Bullmarkets create the impression of infallibility, smugness, invincibility and expansive risk appetite. That’s because erroneous or defective reasoning, beliefs and or strategies will be validated by prices actions regardless of the soundness of the imputed causal relationship. In short, luck determines most of successes.

Yet most will get immersed with self-attribution bias[2], particularly self-serving bias[3], where people attribute successful outcomes to their own skill, but blame unsuccessful outcomes on bad luck.

In convention, many will argue that ‘fundamentals’ will reflect on price actions. Others will argue that chart trends will serve as the critical factors in establishing fundamentals.

Both these groups essentially argue from the perspective of historical determinism, where past performances have been assumed to determine future outcomes.

Black Swan author Nassim Nicolas Taleb exposes the shortcomings of such presumptions; Mr. Taleb writes[4], (emphasis added)

When you look at the past, the past will always be deterministic, since only one single observation took place. Our mind will interpret most events not with the preceding ones in mind, but the following ones. Imagine taking a test knowing the answer. While we know history flows forward, it is difficult to realize that we envision it backwards.

Their fundamental mistake is to overestimate causality and oversimplify market’s actions as easily explainable from superficial perspectives.

Further, these groups will also fall captive to the reflexivity theory where expectations and outcomes would play a critical self-reinforcing feedback mechanism

The aspect where I agree with Mr. George Soros[5] is this theory, (bold emphasis mine)
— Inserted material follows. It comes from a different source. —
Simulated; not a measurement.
{"formula": "C10H14CoN4O8", "space_group": "P-1", "property": "electric field gradients and quadrupole couplings", "method": {"name": "r²SCAN+rVV10", "program": "dft", "known_error": "In our tests on 74 crystals, none a known magnet or with a U, 83 quadrupole couplings lay typically 10% from the measured ones, but small ones can be far off, and in four salts with nearly degenerate d orbitals Fe's Mössbauer splittings were mostly 1.6 to 3 times too large."}, "notes": ["The gradients are for atoms at rest. Vzz is the tensor's principal value of largest size. A coupling is the size of eQVzz/h, for the isotope's tabulated quadrupole moment Q (Stone, IAEA, INDC(NDS)-0833, 2021). A site's number counts its element's sites in the structure's order.", "The gradients are those of the magnetic state, whose order, uneven filling of the orbitals or slight distortion can give a site a gradient or an asymmetry that the structure's symmetry forbids. Where it makes a site's atoms differ, the largest is given. An NQR line leaves out the hyperfine field of that order, which would split it.", "Our tests had no ²H, and no ¹⁴N in a molecule. Where water or a CH₃, NH₃ or NH₄ group turns, a measured coupling is an average, and can be far smaller.", "The remaining notes are on the crystal's structure and ground state.", "Without a U, the gap in r²SCAN+rVV10 of a compound with moments on an open d shell can be several times too narrow.", "r²SCAN+rVV10 can choose the wrong magnetic order, or give one to a crystal that really has none."], "caution": "Some of these results are doubtful; see the notes after them.", "values": {"sites": {"Co": {"Vzz_1e21_V_per_m2": -18.0, "asymmetry": 0.36, "Vzz_axis": "towards a neighbouring N", "isotope": "59Co", "quadrupole_coupling_size_MHz": 183, "highest_NQR_line_MHz": 38.7}, "C1": {"Vzz_1e21_V_per_m2": 3.53, "asymmetry": 0.17}, "C2": {"Vzz_1e21_V_per_m2": 3.4, "asymmetry": 0.61}, "C3": {"Vzz_1e21_V_per_m2": 3.34, "asymmetry": 0.18}, "C4": {"Vzz_1e21_V_per_m2": 3.88, "asymmetry": 0.56}, "C5": {"Vzz_1e21_V_per_m2": 3.46, "asymmetry": 0.93}, "O1": {"Vzz_1e21_V_per_m2": -11.0, "asymmetry": 0.78, "isotope": "17O", "quadrupole_coupling_size_MHz": 6.83, "highest_NQR_line_MHz": 1.87}, "O2": {"Vzz_1e21_V_per_m2": -12.7, "asymmetry": 0.53, "isotope": "17O", "quadrupole_coupling_size_MHz": 7.85, "highest_NQR_line_MHz": 2.24}, "O3": {"Vzz_1e21_V_per_m2": -11.5, "asymmetry": 0.64, "isotope": "17O", "quadrupole_coupling_size_MHz": 7.09, "highest_NQR_line_MHz": 1.99}, "O4": {"Vzz_1e21_V_per_m2": -12.9, "asymmetry": 0.87, "isotope": "17O", "quadrupole_coupling_size_MHz": 7.99, "highest_NQR_line_MHz": 2.16}, "N1": {"Vzz_1e21_V_per_m2": -7.15, "asymmetry": 0.21, "isotope": "14N", "quadrupole_coupling_size_MHz": 3.53, "highest_NQR_line_MHz": 2.83}, "N2": {"Vzz_1e21_V_per_m2": -8.62, "asymmetry": 0.27, "isotope": "14N", "quadrupole_coupling_size_MHz": 4.26, "highest_NQR_line_MHz": 3.48}, "H1": {"Vzz_1e21_V_per_m2": 2.9, "asymmetry": 0.13, "isotope": "2H", "quadrupole_coupling_size_MHz": 0.2, "highest_NQR_line_MHz": 0.157}, "H2": {"Vzz_1e21_V_per_m2": 2.99, "asymmetry": 0.13, "isotope": "2H", "quadrupole_coupling_size_MHz": 0.207, "highest_NQR_line_MHz": 0.161}, "H3": {"Vzz_1e21_V_per_m2": 2.75, "asymmetry": 0.03, "isotope": "2H", "quadrupole_coupling_size_MHz": 0.19, "highest_NQR_line_MHz": 0.144}, "H4": {"Vzz_1e21_V_per_m2": 3.71, "asymmetry": 0.11, "isotope": "2H", "quadrupole_coupling_size_MHz": 0.257, "highest_NQR_line_MHz": 0.2}, "H5": {"Vzz_1e21_V_per_m2": 2.73, "asymmetry": 0.06, "isotope": "2H", "quadrupole_coupling_size_MHz": 0.189, "highest_NQR_line_MHz": 0.144}, "H6": {"Vzz_1e21_V_per_m2": 3.27, "asymmetry": 0.14, "isotope": "2H", "quadrupole_coupling_size_MHz": 0.226, "highest_NQR_line_MHz": 0.177}, "H7": {"Vzz_1e21_V_per_m2": 2.55, "asymmetry": 0.08, "isotope": "2H", "quadrupole_coupling_size_MHz": 0.176, "highest_NQR_line_MHz": 0.135}}}, "structure": {"cell": {"a": 5.379, "b": 6.984, "c": 9.379, "alpha": 82.47, "beta": 89.75, "gamma": 71.52}, "sites": [["Co", "1a", 0, 0, 0], ["C", "2i", 0.1277, 0.179, 0.7296], ["C", "2i", 0.1488, 0.6904, 0.2476], ["C", "2i", 0.2858, 0.517, 0.3391], ["C", "2i", 0.4619, 0.5862, 0.6982], ["C", "2i", 0.4977, 0.3496, 0.8959], ["O", "2i", 0.1051, 0.2084, 0.1123], ["O", "2i", 0.2322, 0.2183, 0.6146], ["O", "2i", 0.2348, 0.0397, 0.831], ["O", "2i", 0.2463, 0.0115, 0.3797], ["N", "2i", 0.2561, 0.7551, 0.1291], ["N", "2i", 0.3533, 0.5186, 0.8145], ["H", "2i", 0.0562, 0.6816, 0.8683], ["H", "2i", 0.1745, 0.1393, 0.2099], ["H", "2i", 0.2001, 0.4633, 0.4344], ["H", "2i", 0.2226, 0.089, 0.4607], ["H", "2i", 0.3425, 0.7262, 0.6341], ["H", "2i", 0.4343, 0.9335, 0.3814], ["H", "2i", 0.409, 0.2923, 0.9892]], "relaxed_in": "r²SCAN+rVV10", "starting_structure": "a measured one from the Crystallography Open Database"}, "ground_state": {"method": "r²SCAN+rVV10", "program": "dft", "energy_above_hull_meV_per_atom": 157, "magnetic_order": "ferromagnetic", "kind_of_order_is_decided_in_this_method": false}, "notes_on_the_results": {"notes": ["By Löwdin's projections, Co's d orbitals hold 7.25 electrons, and dxy + dx²−y² − (dxz + dyz)/2 − dz² is −0.53, with z along the axis of Vzz. These counts move charge from anions to cations, so they compare only between sites with like neighbours, and to about 0.03 electron. A positive imbalance makes Vzz more positive, but uneven p orbitals, which aren't counted, often outweigh it.", "Where the asymmetry is near 1, Vzz's sign and axis say little.", "The remaining notes are on the crystal's structure and ground state.", "Its volume ends 6% smaller than in the measured structure from which it began. The calculation leaves out thermal and zero-point expansion.", "The magnetic order is undecided, since the lowest states are too close to rank with confidence."]}, "run_times": {"this_property": ["r²SCAN+rVV10 single point with electric field gradients (37 atoms, 120 k-points, spin-polarised): 52 s on 16 vCPUs (Intel Xeon).", "r²SCAN+rVV10 single point (37 atoms, 120 k-points, spin-polarised): 3.3 min on 16 vCPUs (Intel Xeon).", "Together these used 66 vCPU-minutes."]}}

The structure of events that have no thinking participants is simple: one fact follows another ending in an unending casual chain. The presence of thinking participants complicates the structure of events enormously: the participants thinking affects the course of action and the course of action affects the participants thinking. To make matters worst, participants influence and affect each other. If the participants’ thinking bore some determinate relationship to the facts there would be no problem: the scientific observer could ignore the participants’ thinking and focus on the facts. But the relationship cannot be accurately determined for the simple reason that the participants’ thinking does not relate to facts; it relates to events in which they participate, and these events become facts only after the participants’ thinking has made its impact on them. Thus the causal chain does not lead directly from fact to fact, but from fact to perception and from perception to fact with all kinds of additional connections between participants that are not reflected fully in the facts.

In short, hardly anyone understands that such reflexive feedback loop process, which functions as the psychological backbone or stepping stones for boom bust cycles, are shaped by actions of policymakers whose political goal has been to sustain perpetual quasi booms.
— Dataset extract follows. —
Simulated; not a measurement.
{"formula": "ZrTi2Fe3", "space_group": "P4/mmm", "property": "relaxed structure and formation energy", "method": {"name": "r²SCAN", "program": "dft", "known_error": "On magnetic metals in our tests, it missed measured formation enthalpies by 0.08 eV per atom and volumes by 2% on average. Its competing phases and elements may have used any of our builds. Put on one zero, their energies agreed within 0.13 meV per atom in nine of ten, but about one magnetic run in fifty ended in another state."}, "notes": ["A learned potential took the relaxation's first steps, and DFT finished it. No distortion of lower symmetry was looked for, except any that an order of spins or orbitals brings, so the crystal may be unstable against one.", "The hull is built from a list of measured and predicted phases of these elements, in the same method. Most of those were relaxed by a learned potential and then loosely by DFT, which in a few left the potential's cell as it was.", "In our tests the cohesive energies of 22 transition metals missed by 0.4 eV per atom on average, and a compound carries its elements' errors in proportion.", "The states at the Fermi level are averaged over about 0.1 eV.", "A label such as Fe1 counts that element's sites, in the structure's order.", "Our list of phases has no other structure of this formula, so none was compared.", "r²SCAN puts the magnetic metals Cr, Fe and Co too low in energy beside many of their compounds, so one that has been made can seem unstable, most of all where that element is among its competing phases. In our tests, the formation energies of CoSb, Co₂P, Zr₂Co, HfCo₂, FeGe, FeSi and Cr₃Si lay about 0.1 to 0.2 eV per atom above measured ones, but those of Pt's alloys with Cr or Fe (CrPt₃, FePt, FePt₃ and Fe₃Pt) lay about as far below.", "r²SCAN can give a metal moments that are too large, or that the real one lacks, and can choose the wrong order."], "structure": {"cell": {"a": 3.078, "c": 9.272}, "sites": [["Zr", "1a", 0, 0, 0], ["Ti", "2g", 0, 0, 0.3387], ["Fe", "1d", 0.5, 0.5, 0.5], ["Fe", "2h", 0.5, 0.5, 0.1845]], "relaxed_in": "r²SCAN", "before_relaxation": {"source": "a calculated one from the Alexandria database", "space_group": "P4/mmm", "cell": {"a": 3.014, "c": 9.172}, "sites": [["Zr", "1a", 0, 0, 0], ["Ti", "2g", 0, 0, 0.3399], ["Fe", "1d", 0.5, 0.5, 0.5], ["Fe", "2h", 0.5, 0.5, 0.1845]]}}, "values": {"formation_energy_eV_per_atom": -0.119, "energy_above_hull_meV_per_atom": 83, "cohesive_energy_eV_per_atom": 4.96, "band_gap_eV": 0.0, "states_at_fermi_level_per_eV_per_atom": 0.78, "unenhanced_sommerfeld_coefficient_mJ_per_K2_per_mol_of_atoms": 1.83, "density_g_per_cm3": 6.7, "volume_Å3_per_atom": 14.64, "magnetic_order": "ferrimagnetic", "kind_of_order_is_decided_in_this_method": true, "net_moment_μB_per_formula_unit": 2.1, "dimensions_of_bonding": 3, "is_polar": false, "nearest_neighbours_Å": {"Ti–Fe": 2.6, "Zr–Fe": 2.77}, "neighbours": {"Zr": "8 Fe at 2.77 Å, 4 Zr at 3.08 Å and 2 Ti at 3.14 Å", "Ti": "8 Fe (4 at 2.60 and 4 at 2.64 Å), 5 Ti (1 at 2.99 and 4 at 3.08 Å) and 1 Zr at 3.14 Å", "Fe1": "8 Ti at 2.64 Å and 6 Fe (2 at 2.93 and 4 at 3.08 Å)", "Fe2": "4 Ti at 2.60 Å, 4 Zr at 2.77 Å and 5 Fe (1 at 2.93 and 4 at 3.08 Å)"}, "lowest_mixture_of_other_formulas": [{"formula": "TiFe", "space_group": "Pm-3m", "share_of_atoms": 0.667, "formation_energy_eV_per_atom": -0.228, "structure_is_from": "the Materials Project"}, {"formula": "ZrFe2", "space_group": "Fd-3m", "share_of_atoms": 0.25, "formation_energy_eV_per_atom": -0.199, "structure_is_from": "the Materials Project"}, {"formula": "Zr", "share_of_atoms": 0.083}], "energy_above_that_mixture_meV_per_atom": 83}, "notes_on_the_results": {"notes": ["The formation energy is relative to ω-Zr (lower in r²SCAN than its usual form), ω-Ti (lower in r²SCAN than its usual form) and ferromagnetic bcc Fe."]}, "run_times": {"relaxation_and_ground_state": ["The learned potential PET-OMat, first guess at the structure, which DFT may not use (6 atoms): 8 s on 4 vCPUs (AMD EPYC).", "r²SCAN single point, 4 runs (spin-polarised): from 13 s (6 atoms, 128 k-points) to 3.1 min (12 atoms, 192 k-points, light settings) on 4 vCPUs (AMD EPYC), summing to 4.0 min.", "r²SCAN relaxation, 2 runs (6 atoms, 432 k-points): 8 s (7 steps) and 45 s (spin-polarised, 8 steps) on 4 vCPUs (AMD EPYC).", "r²SCAN relaxation, 9 runs: from 10 s (6 atoms, 1,024 k-points, 3 steps) to 76 s (12 atoms, 216 k-points, spin-polarised, 8 steps) on 16 vCPUs, summing to 5.4 min.", "r²SCAN single point, 33 runs: from 6 s (6 atoms, 384 k-points, spin-polarised, light settings) to 74 s (12 atoms, 200 k-points, spin-polarised, light settings) on 4 vCPUs (AMD EPYC), summing to 13 min.", "r²SCAN single point, 5 runs (12 atoms, spin-polarised): from 10 s (200 k-points, light settings) to 44 s (512 k-points) on 16 vCPUs, summing to 97 s.", "r²SCAN single point with band energies (6 atoms, 1,014 k-points, bands at 234 k-points, spin-polarised): 13 s on 16 vCPUs (AMD EPYC).", "Together these used 3.1 vCPU-hours."]}}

As the great Austrian economist, Ludwig von Mises writes[6], (bold highlights added)

Nothing harmed the cause of liberalism more than the almost regular return of feverish booms and of the dramatic breakdown of bull markets followed by lingering slumps. Public opinion has become convinced that such happenings are inevitable in the unhampered market economy. People did not conceive that what they lamented was the necessary outcome of policies directed toward a lowering of the rate of interest by means of credit expansion. They stubbornly kept to these policies and tried in vain to fight their undesired consequences by more and more government interference

The effect of inflationism is to distort economic or business calculations. This will further cause massive misallocation of capital or an inducement to excessive speculations which subsequently gets manifested on the marketplace, including the stock markets via a boom bust cycle.

Bottom line: Bull market geniuses will fall short of the recognition and comprehension of the true drivers of the marketplace. They would continue to latch on cognitive biases backed by technical gobbledygook (‘macro-micro fundamentals’, political-economic ideology, mechanical charting) to argue for their cases. When the bubble pops all these arguments evaporates.
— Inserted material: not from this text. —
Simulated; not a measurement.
{"formula": "HfNiSi", "space_group": "Pnma", "property": "thermal expansion", "method": {"name": "the quasi-harmonic approximation to first order (Grüneisen's relation), by finite displacements in r²SCAN", "program": "The DFT code for the forces and stresses, with our own scripts for the phonons and their sums", "known_error": "In our test of r²SCAN on 24 metals, mostly elements, the mean coefficient near 300 K was typically 10% from the measured one, and nine in ten were within 27%, while along an axis r²SCAN and PBEsol differed by up to 7 × 10⁻⁶/K in seven metals, and by 17 in a layered one."}, "notes": ["The phonons are frozen waves at 2 special wavevectors, in supercells of up to 24 atoms, with the crystal pulled and pushed by up to 0.8%.", "The modes and the stiffness are kept as at 0 K, so above 300 K a real crystal's coefficient usually rises further than these do.", "The full quasi-harmonic approximation, which lets the crystal soften as it swells and here, as a simplification, takes each frequency as a straight line in the strain, is no surer than the first order.", "In our test, a finer set of wavevectors typically moved the Grüneisen parameter of a group of modes by under 0.1, but by up to 0.4, and its mean frequency by up to 6%.", "The listed modes are at the volume of 0 K, and their Grüneisen parameters are for pressure from all sides. A single mode's is less sure than a group's, above all at a low frequency.", "In a metal the axes are much less sure than their mean.", "Left out are defects, melting and other changes of phase, and any anharmonicity beyond the modes' shift with strain.", "A mean coefficient is over the directions, and at one temperature unless a range is named. The bulk moduli are Reuss's bound. Those at 0 and 300 K are the static lattice's at those temperatures' volumes, so they have only the softening that comes from swelling. The modes are grouped by frequency, and their Grüneisen parameters are weighted by heat capacity. Those, the thermal pressures and any compliances are at the volume of 0 K with zero-point motion, and the mean coefficient is the thermal pressure over three times the modulus there.", "Wavevectors q are in the reciprocal axes of the conventional cell.", "The values leave out spin–orbit coupling."], "caution": "The crystal's structure or ground state is in some doubt; see the notes after the results.", "structure": {"cell": {"a": 6.393, "b": 3.771, "c": 7.18}, "sites": [["Hf", "4c", 0.0166, 0.25, 0.1856], ["Ni", "4c", 0.1399, 0.25, 0.5616], ["Si", "4c", 0.2725, 0.25, 0.8859]], "relaxed_in": "r²SCAN", "starting_structure": "a calculated one from the Materials Project"}, "values": {"mean_linear_expansion_at_300_K_1e-6_per_K": 8.2, "expansion_by_axis_at_300_K_1e-6_per_K": {"a": 7.1, "b": 11.7, "c": 5.9}, "thermal_pressure_by_axis_at_300_K_MPa_per_K": {"a": 4.1, "b": 5.0, "c": 4.2}, "compliances_at_0_K_per_TPa": {"S11": 3.82, "S22": 4.66, "S33": 4.09, "S12": -1.14, "S13": -0.73, "S23": -1.64}, "mean_linear_expansion_by_temperature_1e-6_per_K": {"100 K": 4.6, "200 K": 7.3, "300 K": 8.2, "400 K": 8.6, "500 K": 8.8, "700 K": 9.0, "1000 K": 9.2, "1300 K": 9.2}, "mean_linear_expansion_from_300_to_1000_K_1e-6_per_K": 8.9, "fully_quasi_harmonic_expansion_at_300_K_1e-6_per_K": 8.5, "mean_gruneisen_parameter_at_300_K": 1.72, "mean_frequency_by_third_of_the_modes_cm-1": {"lowest": 116, "middle": 185, "highest": 369}, "gruneisen_parameter_by_third_of_the_modes": {"lowest": 1.6, "middle": 1.9, "highest": 1.6}, "part_of_mean_expansion_by_third_of_the_modes_1e-6_per_K": {"lowest": 2.8, "middle": 3.2, "highest": 2.2}, "thermal_pressure_at_300_K_MPa_per_K": 4.4, "zero_point_swelling_percent_of_volume": 0.43, "volume_at_300_K_Å3_per_atom": 14.55, "density_at_300_K_g_per_cm3": 10.09, "static_bulk_modulus_GPa": 183, "bulk_modulus_at_0_K_GPa": 180, "bulk_modulus_at_300_K_GPa": 177, "heat_capacity_at_constant_pressure_at_300_K_J_per_K_mol_atoms": 22.8, "specific_heat_at_300_K_J_per_g_K": 0.258, "electrons_part_of_heat_capacity_J_per_K_mol_atoms": 0.2, "calculated_wavevectors": [{"at": "q = (1/2, 0, 1/2)", "percent_of_zone": 50.0, "modes_as_cm-1_and_gruneisen_parameter": [[93, 1.5], [93, 1.5], [103, 1.3], [103, 1.3], [103, 1.8], [103, 1.8], [109, 1.6], [109, 1.6], [130, 1.9], [130, 1.9], [145, 1.7], [145, 1.7], [169, 1.9], [169, 1.9], [172, 2.05], [172, 2.05], [177, 1.98], [177, 1.98], [182, 1.93], [182, 1.93], [196, 2.08], [196, 2.08], [205, 2.02], [205, 2.02], [324, 1.87], [324, 1.87], [325, 1.79], [325, 1.79], [374, 1.48], [374, 1.48], [379, 1.48], [379, 1.48], [393, 1.59], [393, 1.59], [398, 1.59], [398, 1.59]]}, {"at": "q = (1/2, 1/2, 1/2)", "percent_of_zone": 50.0, "modes_as_cm-1_and_gruneisen_parameter": [[97, 1.4], [97, 1.4], [97, 1.4], [97, 1.4], [126, 1.7], [126, 1.7], [126, 1.7], [126, 1.7], [134, 1.7], [134, 1.7], [134, 1.7], [134, 1.7], [166, 1.8], [166, 1.8], [166, 1.8], [166, 1.8], [186, 2.03], [186, 2.03], [186, 2.03], [186, 2.03], [209, 1.8], [209, 1.8], [209, 1.8], [209, 1.8], [329, 1.87], [329, 1.87], [329, 1.87], [329, 1.87], [378, 1.49], [378, 1.49], [378, 1.49], [378, 1.49], [410, 1.46], [410, 1.46], [410, 1.46], [410, 1.46]]}]}, "ground_state": {"method": "r²SCAN", "program": "dft", "energy_above_hull_meV_per_atom": 0, "magnetic_order": "none"}, "notes_on_the_results": {"notes": ["The wavevectors were chosen by the learned potentials PET-OMAD and PET-MAD, which give 9.4 and 8.6 × 10⁻⁶/K for the mean coefficient at 300 K, on structures that the potentials relaxed and DFT didn't. In our tests such a set typically missed a denser one's mean coefficient by 1%, and one time in ten by 4%, and an axis by three times as much.", "No mode at these wavevectors has a negative Grüneisen parameter.", "In DFT the crystal has no imaginary mode at the wavevectors that were calculated for these numbers, near the volume that zero-point motion gives it. The electrons are smeared by 0.25 eV, which can hide an instability that comes from states near the Fermi level. The crystal is stable throughout the zone in the learned potentials PET-OMAD, PET-MAD and PET-OMat, on structures that the potentials relaxed and DFT didn't.", "A separate calculation of its harmonic spectrum, by frozen waves, found no imaginary mode at its own wavevectors.", "The remaining notes are on the crystal's structure and ground state.", "Learned potentials relaxed some other structures of this formula and put them higher, and DFT didn't calculate them, so one may still be lower."]}, "run_times": {"this_property": ["The learned potential PET-OMAD, relaxation, and quasi-harmonic phonons in supercells (12-atom unit cell): 1.9 min on 4 vCPUs (AMD EPYC).", "The learned potential PET-MAD, relaxation, and quasi-harmonic phonons in supercells (12-atom unit cell): 2.6 min on 4 vCPUs (AMD EPYC).", "The learned potential PET-OMat, relaxation, and quasi-harmonic phonons in supercells (12-atom unit cell): 1.9 min on 4 vCPUs (AMD EPYC).", "r²SCAN single point, 28 runs (12 atoms, 360 k-points): 26 to 35 s each on 4 vCPUs (AMD EPYC), summing to 15 min.", "r²SCAN single point, 66 runs (24 atoms): from 18 s to 80 s (both of those: 84 k-points) on 16 vCPUs, summing to 43 min.", "Together these used 13 vCPU-hours."]}}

‘I Told You So’ Moment on Divergences

This leads us back to the significant chart breakout by the Phisix above.

An important reminder is that while charts are representative of past actions of the market, patterns alone do not suggest of the reliability of statistical precision of repetitive occurrences for reasons cited above, such as analytics tenuously derived from historical determinism.

That’s why charts must work in consonance with other indicators. Importantly, charts must be grounded on theory as basis for such prognosis. In short, charts should only play the role of guidepost in measuring theory. It would serve as a grave mistake to interpret charts as the foundation for theory.

Friday’s upside pop (green circle) beyond the reverse head and shoulders resistance levels may have signaled the second wind or the next significant upside leg which may bring the Phisix to the 4,900-5000 level (this implies returns of 12-15%) to the yearend.

Of course, returns will vary according to the actions of specific issues but the returns of the Phisix would essentially reflect on the average of the returns from the 30 elite issues included in the local basket bellwether.

Unfortunately, the Philippine Stock Exchange does not have an Exchange Traded Fund (ETF) listed locally that may reflect on the actions of the Phisix. Nevertheless for residence abroad, the first Philippine Exchange Traded Fund, the iShares MSCI Philippines Investable Market Index Fund (EPHE) has been listed since September of last year[7] One can take advantage of the possible Phisix rally through the EPHE.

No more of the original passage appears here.